CINCINNATI -- April Corcoran was sentenced to 51 years to life in prison Tuesday morning for trafficking her daughter for drugs in March 2015.
Corcoran pleaded guilty June 9, more than a year after she was indicted on charges that said she made a trade with her heroin dealer, Shandell Willingham, giving him her 11-year-old daughter in exchange for heroin.
Corcoran, 30, of Pleasant Plain, was indicted on 27 felony counts that included complicity, corrupting another with drugs, endangering children and trafficking in persons. She was also accused of giving the girl heroin.
James Bogan, Corcoran's attorney, said prosecutors had offered a plea deal with a 50-year sentence, which they rejected.
"My client does wish to take responsibility for her actions," Bogan said. "She does not wish to have her daughter go through further trauma by having to testify at trial. She's been very adamant about that with me.

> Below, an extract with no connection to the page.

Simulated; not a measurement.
{"formula": "RhAl0.733Zn0.267", "space_group": "Pm-3m", "property": "random alloy", "of": {"alloy": "RhAl1-xZnx", "x": 0.267}, "method": {"name": "r²SCAN on a special quasirandom cell of 60 atoms, at 0 K and without the entropy of mixing", "program": "The DFT code, and icet 4.0 for the arrangement", "known_error": "We have no test on such alloys, and in our tests on eight alloys of two metals, the mixing energy missed the measured or fitted one by 17 meV per atom on average, and by 48 in Cu–Au."}, "notes": ["Neither end member was found to have moments, and the cell was calculated without spin.", "The distances are means over each shared site's 8 nearest atoms.", "The formation energy is relative to fcc Rh, fcc Al and hcp Zn.", "Our list of phases has no other structure of this formula, so none was compared."], "values": {"mixing_energy_meV_per_atom": -53.7, "interaction_parameter_eV_per_shared_site": -0.549, "formation_energy_eV_per_atom": -1.025, "density_g_per_cm3": 8.82, "volume_Å3_per_atom": 13.19, "volume_above_vegards_law_percent": -0.3, "mean_nearest_neighbour_distances_Å": {"Rh–Al": 2.57, "Rh–Zn": 2.59}}, "structure": {"cell": {"a": 2.977}, "sites": [["Rh", "1a", 0, 0, 0], [{"Al": 0.733, "Zn": 0.267}, "1b", 0.5, 0.5, 0.5]], "relaxed_in": "r²SCAN", "starting_structure": "one between the relaxed RhAl and RhZn, both begun in the structure of RhAl, which is a calculated one from the Materials Project"}, "ground_state": {"method": "r²SCAN", "program": "dft", "energy_above_hull_meV_per_atom": 1}, "notes_on_the_results": {"notes": ["Among measured and predicted phases the hull is of Rh4ZnAl3 (I4/mmm) and Rh3ZnAl2 (P4/mmm), and lies 55 meV per atom below the end members in this structure, from which the mixing energy is taken.", "The mixing energy takes the end members on the cell's own k-points, and would be −53.6 meV per atom with them on their usual meshes. In our tests on small cells of metals, the k-points left errors of up to 4 meV per atom in the mixing energy.", "The structure is the supercell's average, in RhAl's symmetry, and the atoms lie up to 0.05 Å from its sites. A learned potential took the relaxation's first steps, and DFT finished it."]}, "run_times": {"this_property": ["r²SCAN single point, 10 runs (2 atoms): from 2 s (2,048 k-points, light settings) to 24 s (4,200 k-points) on 4 vCPUs, summing to 86 s.", "r²SCAN single point (60 atoms, 140 k-points): 3.2 min on 16 vCPUs (AMD EPYC).", "r²SCAN relaxation, 4 runs (2 atoms): from 4 s to 9 s (both of those: 8,788 k-points, 4 steps) on 4 vCPUs, summing to 24 s.", "r²SCAN relaxation (60 atoms, 60 k-points, 4 steps): 2.5 min on 16 vCPUs (AMD EPYC).", "r²SCAN single point with band energies, 2 runs (2 atoms, 13×13×13 k-mesh, bands at 288 k-points): 3 to 5 s each on 4 vCPUs.", "The learned potential PET-MAD, first guess at the structure, which DFT may not use (2 atoms): 12 s on 4 vCPUs (AMD EPYC).", "The learned potential PET-MAD, relaxations of the shaken end members, with the choice of their supercell (60 atoms): 29 s on 4 vCPUs (AMD EPYC).", "icet and the learned potential PET-MAD, search for a special quasirandom structure, and its relaxation to start DFT from (60 atoms): 24 s on 4 vCPUs (AMD EPYC).", "Together these used 1.7 vCPU-hours.", "Its runs, timed or not, include those on its pure end members."]}}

And, she knows that a sentence that amounts to life in prison is a very realistic possibility."
Prosecutor Katherine Pridemore said we all know that drugs make people do "crazy things," but she said that's no excuse for Corcoran's actions.
"At the same time, to offer up your child and you are the mother, it's unfathomable," Pridemore said. "I think you can tell when I was reading some of the facts my voice started cracking because it makes me so mad."

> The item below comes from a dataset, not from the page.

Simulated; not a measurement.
{"formula": "Sc3NiAg", "space_group": "Fmmm", "property": "plasma frequency and Fermi velocity", "method": {"name": "r²SCAN", "program": "The DFT code and BoltzTraP2 26.3.1", "known_error": "In our tests on 28 metals, its plasma frequencies missed the measured ones by 13% in the median and were mostly too high, most of all in the magnets Fe and FeSn, at 1.7 and 2.6 times the measured."}, "notes": ["BoltzTraP2 interpolated the bands from 485 irreducible k-points. The sums over the Fermi surface are at 300 K, without spin–orbit coupling. The plasma frequency is Drude's, unscreened. All electrons are taken to have one mean free path λ, which isn't calculated. Correlations that make electrons heavier are left out."], "structure": {"cell": {"a": 5.928, "b": 8.872, "c": 14.917}, "sites": [["Sc", "8i", 0, 0, 0.1994], ["Sc", "16m", 0, 0.1902, 0.392], ["Ni", "8f", 0.25, 0.25, 0.25], ["Ag", "8g", 0.219, 0, 0]], "relaxed_in": "r²SCAN", "starting_structure": "a calculated one from the Alexandria database"}, "values": {"plasma_frequency_eV": 2.89, "rms_fermi_velocity_1e5_m_per_s": 2.74, "resistivity_times_mean_free_path_1e-16_ohm_m2": 18.0, "lowest_plasma_frequency_eV": 2.21, "highest_plasma_frequency_eV": 3.84, "resistivity_times_mean_free_path_along_best_axis_1e-16_ohm_m2": 11.7, "resistivity_times_mean_free_path_along_worst_axis_1e-16_ohm_m2": 26.2}, "ground_state": {"method": "r²SCAN", "program": "dft", "energy_above_hull_meV_per_atom": 87, "magnetic_order": "none"}, "notes_on_the_results": {"notes": ["The plasma frequency is 3.84 eV along a, 2.32 along b and 2.21 along c, with a root mean square of 2.89. On their own k-mesh, these sums have 0.83 states per eV and atom at the Fermi level.", "The resistivity times λ is 11.7 × 10⁻¹⁶ Ω m² along a, 23.3 along b and 26.2 along c, with a harmonic mean of 18.0."]}, "run_times": {"this_property": ["r²SCAN single point with band energies, 5 runs (10 atoms, 240 k-points): from 6 s (bands at 77 k-points) to 17 s (bands at 485 k-points) on 16 vCPUs, summing to 68 s.", "BoltzTraP2, band interpolation and Boltzmann transport, 3 runs (10 atoms, 8 bands): from 4 s (77 irreducible k-points) to 6 s (485 irreducible k-points) on 4 vCPUs (AMD EPYC), summing to 14 s.", "Together these used 19 vCPU-minutes."]}}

Cincinnati Police found out the trafficking was happening after the young victim told her father and stepmother.
"It's unconscionable," Newtown Police Chief Tom Synan, with the Hamilton County Heroin Task Force, said. "I don't know if we can even fathom, reason, understand it. I think that even if we say it is the heroin that caused this, then I think it should send up a strong red flag to everyone in society that this is how devastating this drug can be."
Willingham was previously convicted of unrelated crimes in Indiana and is currently serving a 42-year prison sentence.
Corcoran's daughter is now living with her father out of the area, according to Pridemore.
"She is away from these people," Pridemore said.